2) The proof proceeds by first showing that {${T_{\alpha}}$} has a subnet which converges in the weak operator topology. Then the book claims, that (as net {${T_{\alpha}}$} is increasing), this implies that the whole net is convergent in the weak-operator topology. But why is this so?
Because to test convergence you only care about "the tail" of the net. So you can start on a fixed $T_{\alpha_0},$ and now $$-\|T_{\alpha_0}\|\leq T_{\alpha_0}\leq T_\alpha\leq c$$ for all $\alpha$.

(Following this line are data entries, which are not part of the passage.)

Calculated properties

At the SevenNet-0 (machine-learned potential) level, CaAlF₆ [Fm3̄m, No. 225] shows a bulk modulus K of 56 GPa. At the HSE06 level, the (010) surface of Ba₂In₂Bi₂P [C2/m, No. 12] (10.8 Å slab) (remark: doubtful) shows a DOS within ~0.2 eV of EF of 0.248 states/eV per atom. At the PET-OMat-S (machine-learned potential) level, a calcium substitutional on magnesium (13-fold site) in Mg₂Ga [P6̄2m, No. 189] (1 in every 18 substituted) shows a substitution energy of -0.51 eV. According to r2SCAN+rVV10, Fe substituting for Mo in alpha-MoO3 [Pnma] (25% Fe) has a unit-cell parameter a of 13.31 angstrom, a unit-cell parameter b of 3.644 angstrom, a length of lattice vector c of 3.962 angstrom, a mean distance between the dopant and its 4 nearest neighbours of 1.738 angstrom and a volume change per atom of -2.861 %. At the r2SCAN level, Au₆CuAgSn₆ [R3, No. 146] shows a volume of 22.8 Å^3/atom. At the PBEsol level, the (001) surface of MgSnGe₂O₆ [C2/c, No. 15] (10.7 Å slab) shows a surface energy per unit area of 0.69 J m-2. According to PET-MAD-S 1.6 (machine-learned potential), Fr5RbH2Cl4 [Cm] (close pair) has a pair interaction energy (negative = attractive) of 0.031 eV. According to DD-RSH-CAM, a platinum substitutional on lead in clausthalite (lead selenide) (3.7% Pt-doped) has a calculated widest gap in the density of states around EF of 1.035 eV, a calculated energy gap between occupied and unoccupied states of 1.035 eV, a net spin magnetization integrated over the cell of 2 μ_B and a maximum local spin moment of 0.975 μ_B. Experiment gives undoped PbSe (NaCl type, Fm-3m) a band gap of 0.26 eV (at L). At the LDA level, SnGeIn₄Te₈ [P2/m, No. 10] shows a DOS within ~0.4 eV of EF of 0.306 states/eV per atom. At the HSE06 level, Fe₃NiGa₁₂ [Amm2, No. 38] shows a magnetic moment per atom of 0.12 μ_B/atom. At the HSE12s level, a neutral antimony antisite on the indium site in Ni₆In₂BiSb [P6̄m2, No. 187] (30 atoms/cell) shows a DOS within ~0.4 eV of EF of 0.386 states/eV per atom. At the rev-vdW-DF2 level, Mg5PtZn4 [P4/mmm] (remark: doubtful) shows a DOS within ~0.4 eV of EF of 0.263 states/eV per atom. At the r2SCAN level, a hafnium substitutional on tantalum in Ta₂V₃Rh [P6₃/mmc, No. 194] (1 in every 12 substituted) shows a DOS within ~0.4 eV of EF of 0.888 states/eV per atom. At the r2SCAN level, the (100) surface of ScInZnSe₃ [P2₁/m, No. 11] (14.6 Å slab) shows a surface energy per unit area of 0.31 J m-2. According to r2SCAN, a phosphorus substitutional on sulfur (5-fold site) in LaAuS₂ [Pbcm, No. 57] (1 in every 16 substituted) has a net spin magnetization integrated over the cell of 1 μ_B and a maximum local spin moment of 0.247 μ_B. According to PBEsol, Mo₆Cr₇ [R3̄m, No. 166] has a DOS within ~0.4 eV of EF of 1.126 states/eV per atom, an arithmetic mean of the Voigt and Reuss shear moduli of 84.13 GPa, a Hill-averaged Young's modulus of 229.2 GPa, an elastic stiffness constant C11 of 400.7 GPa, an elastic stiffness constant C12 of 235.9 GPa and an elastic stiffness constant C13 of 195.6 GPa. At the HSE06 level, the (100) surface of In4GaNAs4 [I-4] (13.6 Å film) shows an E_vac − E_VBM of 5.30 eV. At the r2SCAN+D4 level, the (100) surface of LaBiO₂Te [I4mm, No. 107] (6.1 Å slab) shows an E_vac − E_VBM of 4.60 eV. According to r2SCAN, the (010) surface of La₂Co₂Ge₂N [C2/m, No. 12] (7.9 Å slab) has an E_vac − EF of 3.72 eV. According to MS-B86bl, Hf6MnAs2 [P-62m] (remark: doubtful: it includes the strain energy of another functional's geometry) has a formation energy of -0.61 eV per atom. According to PBEsol, the (100) surface of Rh₃GeBi₂ [Cmc2₁, No. 36] (5.8 Å slab) has a DOS within ~0.2 eV of EF of 0.707 states/eV per atom. According to r2SCAN, a tungsten substitutional on lutetium in zircon-type lutetium orthovanadate (1 in every 6 substituted) has a calculated widest gap in the density of states around EF of 2.366 eV and a calculated energy gap between occupied and unoccupied states of 0.366 eV. When LuVO4 (I41/amd) is measured, the optical gap is 3.76 eV (at an unstated temperature, by optical absorption, on a single crystal). At the r2SCAN+rVV10 level, the (100) surface of Ta₃W₂Mo₂ [P1̄, No. 2] (8.1 Å slab) shows an E_vac − EF of 4.09 eV. At the PBEsol level, a (11-20) film of BaSrCuGe (about 9 Å thick (on the ordered crystal's own axes), with Li for the outermost Ba) shows an average nearest-neighbor distance of 2.655 angstrom, a height difference Δz between the highest and lowest atoms of 6.530 angstrom and a first-neighbor distance from a substitutional site to the film's host atoms of 2.613 angstrom. According to r2SCAN+D4, the (110) surface of La₅Cu₄Zn [P4/mmm, No. 123] (5.1 Å slab) has a DOS within ~0.2 eV of EF of 1.188 states/eV per atom. According to HSE12s, an aluminum substitutional on silicon (site 4 of 4) in HfSi₂C₃ [P3m1, No. 156] (6.25% Al-doped) has a calculated energy gap between occupied and unoccupied states of 0.000 eV. According to PBEsol, Cl substituting for P in TiPt5P [P4/mmm] (1 in 4) has a substitution energy of 3.88 eV. At the r2SCAN level, the (110) surface of Sc3Zr [P4/mmm] (4.5 Å film) shows an E_vac − EF of 3.01 eV. According to r2SCAN, Ge substituting for P in InAlPAs [P-4m2] (1 in 8) has a unit-cell parameter a of 4.080 angstrom, a length of lattice vector c of 11.73 angstrom, a mean distance between the dopant and its 4 nearest neighbours of 2.542 angstrom and a volume change per atom of 0.864 %. At the r2SCAN level, As substituting for Te (next to 3 Hf) in a sheet of Hf3TiTe8 (1 in 24) shows a calculated energy gap between occupied and unoccupied states of 0.000 eV. According to HSE12s, the (11-20) surface of SrCa2Zn2Si2 [R-3m] (6.3 Å film) has an E_vac − EF of 3.48 eV. At the PBEsol level, Mg2Sn5 [P4/mbm] shows a bulk modulus K of 50 GPa.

Calculations on the (101) surface of SrNi2Si2 (I4/mmm) (3.7 Å film) with DFT (LDA) yield a work function of 4.5 eV. With hybrid DFT (HSE06), we obtain for the (1 0 0) facet of TiRhSi (titanium rhodium silicide) (Pnma, No. 62) (9.3 Å thick film) a work function of 3.3 eV. Calculations on the (110) surface of Rh2AgSi (P4/mmm) (4.0 Å film) with r²SCAN+SOC yield a work function of 4.7 eV. With DFT (r2SCAN), we obtain for the (110) surface of CoNi5 (P4/mmm) (5.2 Å film) a work function of 4.9 eV. With hybrid DFT (HSE06), we obtain for the (11-20) facet of Ru-Ni compound RuNi (P3m1, No. 156) (3.9 Å thick film) (remark: doubtful) a work function of 4.1 eV. Calculations on the (1 0 0) facet of V-Mo compound V8Mo (I4/mmm, No. 139) (13.4 Å thick film) with DFT (PBEsol) yield a work function of 3.9 eV. Calculations on the (11-20) facet of TiPt3Si6 (titanium platinum silicide) (P3m1, No. 156) (5.7 Å thick film) with DFT (r2SCAN) yield a work function of 4.6 eV. Calculations on the (11-20) facet of Ti-Ru compound Ti4Ru (R-3m, No. 166) (6.6 Å thick film) with vdW-DF yield a work function of 3.7 eV. With DFT (r2SCAN), we obtain for the (0 1 0) facet of Sr2Ag2Ge (strontium silver germanide) (C2/c, No. 15) (8.9 Å thick film) a work function of 2.9 eV. With hybrid DFT (HSE06), we obtain for the (11-20) facet of Y-Sc-Au-Ga compound YScAu2Ga2 (P-3m1, No. 164) (8.8 Å thick film) a work function of 4.3 eV. With DFT (LDA), we obtain for the (10-10) facet of Y-Ru-In compound Y2RuIn3 (P63/mmc, No. 194) (10.0 Å thick film) a work function of 3.6 eV. Calculations on the (1 0 0) facet of NbWB (niobium tungsten boride) (Cmcm, No. 63) (8.1 Å thick film) with DFT (r2SCAN) yield a work function of 4.2 eV. With HISS, we obtain for the (11-20) facet of Hf3ZrC2Sn2 (P3m1, No. 156) (8.3 Å thick film) a work function of 3.7 eV. Calculations on the (1 0 0) facet of LaIrSbO (P4/nmm, No. 129) (10.5 Å thick film) with HSEsol+SOC yield a work function of 3.6 eV. With DFT (PBEsol), we obtain for the (110) surface of TiMnFePt (F-43m) (6.4 Å film) (remark: doubtful) a work function of 4.6 eV. With hybrid DFT (HSE06), we obtain for molybdenum-site chromium (next to 6 Se) in a sheet of NbMo2Se4Te2 (1 out of 6) (remark: doubtful: the cells may differ in a second way, such as a distortion that only some of them made, so their differences needn't come from the stated change) a work function of 5.4 eV. Calculations on the (0 1 0) facet of CaNi2P4 (calcium nickel phosphide) (Fddd, No. 70) (9.2 Å thick film) with DFT (PBEsol) yield a work function of 4.1 eV. Calculations on the (1 0 0) facet of Fe-Al compound Fe3Al (I4/mmm, No. 139) (8.0 Å thick film) with DFT (r2SCAN) yield a work function of 4.8 eV. Calculations on a (010) film of La2AgSi (about 9 Å thick (on the ordered crystal's own axes), with Li for the outermost Ag) with hybrid DFT (HSE06) (remark: doubtful: this k-mesh is coarse for a metal) yield a work function of 2.8 eV. Calculations on the (10-10) facet of La-Pt-Ni-Sn compound La3Pt2NiSn3 (P-62m, No. 189) (13.1 Å thick film) with HSEsol yield a work function of 2.8 eV. Calculations on the (1 0 0) facet of Pt-Au-Cu compound Pt3Au2Cu4 (C2/m, No. 12) (8.0 Å thick film) with DFT (PBEsol) yield a work function of 5.0 eV. With DFT (LDA), we obtain for the (1 1 0) facet of Ir-Pt-Al compound Ir4PtAl5 (P4/mmm, No. 123) (4.1 Å thick film) a work function of 5.2 eV. With r²SCAN+rVV10, we obtain for the (1 1 0) facet of Ru-Cu-Al compound RuCu2Al3 (P4/mmm, No. 123) (12.8 Å thick film) a work function of 4.8 eV. With BEEF-vdW, we obtain for the (111) surface of Mg6Si2N (Fm-3m) (14.6 Å film) a work function of 4.0 eV. With DFT (PBEsol), we obtain for a (110) film of VMnAl2 (about 12 Å thick) a work function of 4.7 eV. Calculations on the (11-20) facet of Y-Pt-Al compound YPt2Al (R-3m, No. 166) (4.3 Å thick film) with DFT (r2SCAN) yield a work function of 4.3 eV. With vdW-DF-cx, we obtain for the (0 0 1) facet of Ca-La-Zn compound CaLa2Zn (Immm, No. 71) (12.3 Å thick film) a work function of 1.6 eV. Calculations on the (1 0 0) facet of CaFeNiSi2 (calcium iron nickel silicide) (I-4m2, No. 119) (11.6 Å thick film) with WC yield a work function of 3.7 eV. With DFT (LDA), we obtain for the (1 1 0) facet of Mn-Ag-Al compound MnAgAl2 (P4/mmm, No. 123) (5.9 Å thick film) a work function of 4.5 eV. With DFT (r2SCAN), we obtain for the (110) surface of MgSc2Fe (P4/mmm) (6.6 Å film) a work function of 3.7 eV. With DFT (LDA), we obtain for the (1 0 0) facet of V-Ni compound V2Ni13 (P-1, No. 2) (8.5 Å thick film) a work function of 4.9 eV. Calculations on the (11-20) surface of Hf2PdP2 (P63/mmc) (7.8 Å film) with r²SCAN+SOC yield a work function of 4.3 eV.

First-principles data

At the B2GP-PLYP-D3(BJ)//ωB97X-D3(BJ) level, the gas-phase dissociative electron attachment e⁻ + nPrCHO → CH2CHO + C2H5⁻ (parent molecule: butanal) (remark: not checked against measurements) shows a 0 K thermochemical threshold energy of 3.75 eV. At the B2GP-PLYP-D3(BJ)//ωB97X-D3(BJ) level, the gas-phase ion-pair formation e⁻ + AlMe2(GeH3) → AlMe2⁺ + GeH3⁻ + e⁻ (remark: not checked against measurements) shows a 0 K thermochemical threshold energy of 7.57 eV. At the CCSD(T)//ωB97X-D3(BJ) level, the gas-phase ion-pair formation e⁻ + CF → C⁺ + F⁻ + e⁻ (remark: not checked against measurements) shows a 0 K thermochemical threshold energy of 13.46 eV. According to r2SCAN-D4//ωB97X-D3(BJ), dissociative electron attachment to gas-phase CBr$_3$I yielding I⁻ and CBr$_3$ (remark: not checked against measurements) has a 0 K thermochemical threshold energy of -1.56 eV. According to r2SCAN-D4//ωB97X-D3(BJ), the gas-phase dissociative ionization e⁻ + GaMe2(OtBu) → GaMe2⁺ + OtBu + 2 e⁻ (remark: not checked against measurements) has a 0 K thermochemical threshold energy of 9.92 eV. At the PBE0-D3(BJ)//ωB97X-D3(BJ) level, the gas-phase ion-pair formation e⁻ + SiMe3(OtBu) → SiMe3⁺ + OtBu⁻ + e⁻ (remark: not checked against measurements) shows a 0 K thermochemical threshold energy of 9.35 eV. According to CCSD(T)//ωB97X-D3(BJ), the gas-phase dissociative ionization e⁻ + MgMe → Mg + CH3⁺ + 2 e⁻ (remark: not checked against measurements) has a 0 K thermochemical threshold energy of 10.82 eV. At the ωB97M-V//ωB97X-D3(BJ) level, the gas-phase dissociative ionization e⁻ + ZrF(NMe2)2 → ZrF(NMe2)⁺ + NMe2 + 2 e⁻ (remark: not checked against measurements) shows a 0 K thermochemical threshold energy of 10.07 eV. According to r2SCAN-D4//ωB97X-D3(BJ), electron-impact cracking of CoO(OH)$_2$ gas to CoO(OH)⁺ + OH + 2e⁻ (remark: not checked against measurements; a ground state's spin is unsure) has a 0 K thermochemical threshold energy of 13.11 eV. At the r2SCAN-D4//ωB97X-D3(BJ) level, the gas-phase dissociative ionization e⁻ + Si(NMe2)(OMe)3 → Si(NMe2)(OMe)2 + OCH3⁺ (rearranged) + 2 e⁻ (remark: not checked against measurements) shows a 0 K thermochemical threshold energy of 12.32 eV. According to r2SCAN-D4//ωB97X-D3(BJ), the dissociative attachment process e + AsH(OH) → H + As(OH)⁻ in the gas phase (remark: not checked against measurements) has a 0 K thermochemical threshold energy of 2.05 eV. At the CCSD(T)//ωB97X-D3(BJ) level, the gas-phase dissociative ionization e⁻ + MoO(OMe) → Mo(OMe)⁺ + O + 2 e⁻ (remark: not checked against measurements; some of this molecule's thresholds have a large triples correction) shows a 0 K thermochemical threshold energy of 13.99 eV. According to CCSD(T)//ωB97X-D3(BJ), F⁺ fragment ion production via e⁻ + BFBr$_2$ → BBr$_2$ + F⁺ + 2e⁻ in the gas phase (remark: not checked against measurements) has a 0 K thermochemical threshold energy of 24.33 eV. According to ωB97M-V//ωB97X-D3(BJ), the gas-phase dissociative ionization e⁻ + AcOMe → CH3OCO⁺ + CH3 + 2 e⁻ (parent molecule: methyl acetate) has a 0 K thermochemical threshold energy of 11.38 eV. At the PBE0-D3(BJ)//ωB97X-D3(BJ) level, the dissociative attachment process e + ReCl$_4$ → Cl + ReCl$_3$⁻ in the gas phase (remark: not checked against measurements; a ground state's spin is unsure) shows a 0 K thermochemical threshold energy of 0.91 eV. According to r2SCAN-D4//ωB97X-D3(BJ), the gas-phase dissociative electron attachment e⁻ + SiH2(SiMe3) → SiH2 + SiMe3⁻ (remark: not checked against measurements) has a 0 K thermochemical threshold energy of 2.07 eV. According to B2GP-PLYP-D3(BJ)//ωB97X-D3(BJ), Cl⁺ fragment ion production via e⁻ + GeClBr$_2$ → GeBr$_2$ + Cl⁺ + 2e⁻ in the gas phase (remark: not checked against measurements) has a 0 K thermochemical threshold energy of 14.90 eV. According to B2GP-PLYP-D3(BJ)//ωB97X-D3(BJ), the gas-phase dissociative ionization e⁻ + GaMe2(NHMe) → GaMe(NHMe)⁺ + CH3 + 2 e⁻ (remark: not checked against measurements) has a 0 K thermochemical threshold energy of 9.34 eV. According to r2SCAN-D4//ωB97X-D3(BJ), the gas-phase dissociative electron attachment e⁻ + InCl2(StBu) → InCl(StBu)⁻ + Cl (remark: not checked against measurements) has a 0 K thermochemical threshold energy of 1.03 eV. According to PBE0-D3(BJ)//ωB97X-D3(BJ), the dipolar dissociation (DD) channel e⁻ + IrCl(PF3) → Cl⁻ + [Ir(PF3)]⁺ + e⁻ (gas phase) (remark: not checked against measurements) has a 0 K thermochemical threshold energy of 8.18 eV. At the ωB97M-V//ωB97X-D3(BJ) level, the gas-phase dissociative ionization e⁻ + AlBrI → AlI + Br⁺ + 2 e⁻ (remark: not checked against measurements) shows a 0 K thermochemical threshold energy of 13.92 eV. At the ωB97M-V//ωB97X-D3(BJ) level, the dissociative attachment process e + PtCl$_2$ → Cl + PtCl⁻ in the gas phase (remark: not checked against measurements) shows a 0 K thermochemical threshold energy of 1.31 eV. At the ωB97M-V//ωB97X-D3(BJ) level, dissociative electron attachment to gas-phase ZnCl$_2$(OH$_2$) yielding Cl⁻ and ZnCl(OH$_2$) (remark: not checked against measurements) shows a 0 K thermochemical threshold energy of 0.99 eV. At the B2GP-PLYP-D3(BJ)//ωB97X-D3(BJ) level, the gas-phase ion-pair formation e⁻ + GeMeF3 → GeMeF2⁺ + F⁻ + e⁻ (remark: not checked against measurements) shows a 0 K thermochemical threshold energy of 10.41 eV.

I'm not sure what this has to do with the proof, but assume a subnet $\{T_{\alpha_\beta}\}_\beta$ converges wot to $T.$ Fix $x\in H$. For $\varepsilon>0$, there exists $\beta_0$ such that $$\langle Tx,x\rangle-\langle T_{\alpha_{\beta_0}}x,x\rangle<\varepsilon.$$ Then, for any $\alpha\geq {\alpha_{\beta_0}}$, we have $\langle T_{\alpha_{\beta_0}}x,x\rangle\leq\langle T_{\alpha}x,x\rangle$, and so $$\langle Tx,x\rangle-\langle T_{\alpha }x,x\rangle\leq \langle Tx,x\rangle-\langle T_{\alpha_{\beta_0}}x,x\rangle<\varepsilon.$$ So (by polarization), $T_\alpha\to T$ wot. Now, using that $T-T_\alpha\geq0$, $$ \|(T-T_\alpha)x\|^2=\langle (T-T_\alpha)^2x,x\rangle \leq\|T-T\alpha\|\,\langle (T-T_\alpha)x,x\rangle\to0. $$
The last inequality, if not obvious, is justified as follows: for a positive operator $S$, we have, by Cauchy-Schwarz, $$ \langle S^2x,x\rangle=\langle S\,S^{1/2}x,S^{1/2}x\rangle\leq\|S\|\,\|S^{1/2}x\|\,\|S^{1/2}s\| =\|S\|\,\|S^{1/2}x\|^2=\|S\|\,\langle Sx,x\rangle. $$